* **Exercise details**: If a line in the records below includes the word "excess", count it, then give the total and nothing else.

* **Records for processing**:
First-principles data

At the HSE06 (partly with r²SCAN force constants) + T-matrix and Boltzmann transport level, a Ru substitutional on Si (Ru_Si) in β-carborundum (charge state 0, 1×10²⁰ defects per cm³) (remark: the same calculation in r2SCAN missed its lab check; may not be converged in the phonon mesh; from a small supercell, whose images affect the defect strongly) shows a lattice thermal conductivity at 300 K (free paths limited by boundaries to 20 nm) of 31.6 W/(m K), a lattice thermal conductivity at 300 K (free paths limited by boundaries to 100 nm) of 71.2 W/(m K) and a lattice thermal conductivity at 300 K (free paths limited by boundaries to 1000 nm) of 117 W/(m K).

DFT results

According to r2SCAN, MnV<sub>3</sub>P<sub>2</sub> [I4mm, tetragonal] has a net moment of 0.66 μB/atom. According to vdW-DF2, La3Au3SbP2H3 [R3] has an energy of formation of -0.73 eV/atom. At the AM05 level, CdHg<sub>2</sub>Se<sub>3</sub> [Cmc2<sub>1</sub>, orthorhombic] shows an energy of formation of -0.39 eV/atom. According to r2SCAN, Mg<sub>2</sub>Zn<sub>5</sub>O<sub>7</sub> [R3m, rhombohedral] has a hole mass (harmonic mean over directions) of 0.863 m_e.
First-principles data

compound; case; method; remark; d_min(Mo_molecule–H_inhibitor) [Å]; z(Mo, precursor) − z(top heavy atom, undisturbed layer) [Å]; net QTAIM (Bader) charge of the adsorbed species [e]
clean molybdenum (110) surface; "MoO2Cl2 adsorbed on a full inhibitor layer of butyl(dimethylamino)dimethylsilane (bound by SiMe2(nBu)(NMe2) → SiC8H20N* + ½ H2; 2.0 per nm²), supercell area of 1.54 nm²"; r²SCAN+rVV10; the adsorbed precursor is ionized, so this holds only at about one per cell; 2.92; -0.8; -0.70
hydroxylated monoclinic ZrO2 (-111) surface with a bridging OH density of 4.5 nm⁻²; "MoO2Cl2 adsorbed on a full inhibitor layer of trimethoxy(propyl)silane (bound by Si(nPr)(OMe)3 + H* → SiC5H13O2* + CH4O; 2.3 per nm²), supercell area of 1.33 nm²"; r²SCAN+rVV10; -; 3.21; 0.8; -0.02
bare TiN(100); "MoO2Cl2 adsorbed on a full inhibitor layer of 1-hexyne (bound by BuCCH → C6H9* + ½ H2; 5.6 per nm²), less one molecule per cell,, 1.78 nm² cell"; r²SCAN+rVV10; it binds more strongly between the inhibitors; 3.18; 0.6; -0.31
clean cobalt (0001) surface; "MoO2Cl2 adsorbed on a full inhibitor layer of acetic acid (bound by AcOH → C2H3O2* + ½ H2; 6.8 per nm²), supercell area of 1.47 nm²"; r²SCAN+rVV10; the adsorbed precursor is ionized, so this holds only at about one per cell; 3.09; 3.0; -0.48
pristine C54-TiSi2(001); "MoO2Cl2 adsorbed on a full inhibitor layer of acetylacetone (enol) (bound by Hacac → C5H7O2* + H*; 2.6 per nm²), supercell area of 1.57 nm²"; r²SCAN+rVV10; "the adsorbed precursor is ionized, so this holds only at about one per cell; the slab has a lower form"; 2.82; 0.8; -0.66
a-SiO2 (4.1 OH/nm²); "MoO2Cl2 adsorbed on a full inhibitor layer of (dimethylamino)trimethylsilane (bound by SiMe3(NMe2) + H* → SiC3H9* + C2H7N; 2.8 per nm²), supercell area of 1.45 nm²"; r²SCAN+rVV10; "one patch of a glass that a learned potential made; the slab has a lower form"; 3.14; 0.7; -0.02
amorphous Si3N4 with 4.3×10¹⁴ cm⁻² NH2 and 4.3×10¹⁴ cm⁻² NH; "bis(cyclopentadienyl)dihydridomolybdenum adsorbed on a full inhibitor layer of acetylacetone (enol) (bound by Hacac + NH2* → C5H7O2* + NH3; 3.4 per nm²), less one molecule per cell,, supercell area of 1.16 nm²"; r²SCAN+rVV10; "one patch of a glass that a learned potential made; the slab has a lower form"; 3.26; 1.7; 0.02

At the r2SCAN+D3(BJ) level, the (100) surface of Rb2N3I [P4/mbm] (15.5 Å film) (remark: doubtful: it includes the strain energy of another functional's geometry) shows a surface energy of 0.2 J/m².
At the r2SCAN+SOC level, Pb₂Mg₂Se₃Te(0 1 0) surface [P1, no. 1] (8.3 Å thick layer) (remark: doubtful: it includes the strain energy of another functional's geometry) shows a surface energy of 0.3 J/m².
According to r²SCAN, AlB2-type vanadium diboride(10-11) surface (3.9 Å thick layer) has a surface energy of 2.5 J/m².
According to MACE-MPA-0 (machine-learned potential), the (11-20) surface of BaIrNiZn [R3m] (6.4 Å film) (remark: doubtful: the cells may differ in a second way, such as a distortion that only some of them made, so their differences needn't come from the stated change) has a surface energy of 0.9 J/m².
According to SevenNet-l3i5 (machine-learned potential), the (100) surface of Sn2Te5 [C2/m] (11.7 Å film) has a surface energy of 0.1 J/m².
At the GGA-PBEsol level, the (100) surface of Ir2CuO6 [P42/mnm] (8.9 Å film) shows a surface energy of 1.6 J/m².
At the HSE level, the (010) surface of Ba2RuO2Se2 [C2/m] (10.0 Å film) (remark: doubtful: it includes the strain energy of another functional's geometry) shows a surface energy of 0.6 J/m².
At the GGA-PBEsol level, the (100) surface of Ca2IrPdZn [Imm2] (4.2 Å film) shows a surface energy of 1.2 J/m².
According to r²SCAN, the (010) surface of AgCuNiSn [Ama2] (13.4 Å film) has a surface energy of 0.9 J/m².
At the GGA-PBEsol level, beta-thulium disilicate(1 1 0) surface (5.3 Å thick layer) (remark: not the ground state) shows a surface energy of 1.1 J/m².
At the PET-OMat-S (machine-learned potential) level, TiScSi(0 0 1) surface [P4/nmm, no. 129] (21.5 Å thick layer) shows a surface energy of 0.8 J/m².
At the r2SCAN+SOC level, the (010) surface of Hf3Ti2C2N3 [Imm2] (6.7 Å film) (remark: doubtful: it includes the strain energy of another functional's geometry) shows a surface energy of 1.6 J/m².
At the LDA level, Al₆Ga₂Co(0 0 1) surface [Immm, no. 71] (12.4 Å thick layer) (remark: doubtful: it includes the strain energy of another functional's geometry) shows a surface energy of 1.1 J/m².
According to HSE12s, Cu₅Co₂(1 0 0) surface [C2/m, no. 12] (8.2 Å thick layer) (remark: doubtful: it includes the strain energy of another functional's geometry) has a surface energy of 1.2 J/m².
According to GGA-PBEsol, GaZn₃La₄(11-20) surface [R-3m, no. 166] (5.2 Å thick layer) has a surface energy of 0.9 J/m².
According to r²SCAN, ZrTl₄Te₄(1 1 0) surface [C2/m, no. 12] (16.2 Å thick layer) has a surface energy of 0.3 J/m².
Calculated properties

r2SCAN+rVV10 gives Chevrel-phase SnMo6S8 a theoretical density of 5.69 g cm⁻³, an E_hull (compound itself excluded from the hull) of 30 meV atom⁻¹, a cohesive energy per atom of 5.04 eV/atom and a DOS at the Fermi level of 0.71 per eV per atom.

r2SCAN+rVV10 gives monoclinic BiPtO4 [No. 10] a theoretical density of 10.04 g cm⁻³, an E_hull (compound itself excluded from the hull) of 81 meV atom⁻¹, a cohesive energy per atom of 4.27 eV/atom and a DOS at the Fermi level of 0.16 per eV per atom.

DFT-r2SCAN gives trigonal Fe3Ru3Ag [No. 156] a theoretical density of 10.13 g cm⁻³, an E_hull (compound itself excluded from the hull) of 172 meV atom⁻¹, a cohesive energy per atom of 4.94 eV/atom and a DOS at the Fermi level of 0.78 per eV per atom.

r2SCAN+rVV10 gives tetragonal RuV2O7 [No. 122] a theoretical density of 3.73 g cm⁻³, an E_hull (compound itself excluded from the hull) of 101 meV atom⁻¹ and a cohesive energy per atom of 5.67 eV/atom.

First-principles data

CdVO$_{2}$(PO$_{4}$) (#1) by TASK -> calculated excess of the least direct gap over the band gap in TASK 0.06 eV
CdZn$_{3}$N$_{2}$Cl$_{2}$ (#7) by TASK -> calculated excess of the least direct gap over the band gap in TASK 0.00 eV
Ge$_{2}$P$_{2}$S$_{6}$ (#14) by TASK -> calculated excess of the least direct gap over the band gap in TASK 0.22 eV
AgCN (#160) by TASK -> calculated excess of the least direct gap over the band gap in TASK 0.58 eV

## zinc telluride, slab cut parallel to the (10-10) plane, approx. thickness 7 Å, S instead of the outermost Te
DFT (PBE) results
electron affinity (EA): 4.0 eV

## TiBrCl3 in No. 1
DFT (LDA) results
remark: doubtful: it includes the strain energy of another functional's geometry
heat of formation: -1.7 eV atom⁻¹

## beta-gallium oxide in No. 12, (100) surface, 6.0 Å slab
PBE+D4 results
electron affinity (EA): 4.8 eV
observed: electron affinity = 4 eV (single crystal, (100) face, photoemission spectroscopy)

## MoSiC2 in No. 156, neutral Mo-site vacancy (site 1 of 2), 32-atom supercell, referenced to the pure elements
DFT (PBE) results
remark: doubtful: the cell isn't fully relaxed
defect formation energy: 3.4 eV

* **Answer to this problem**: 4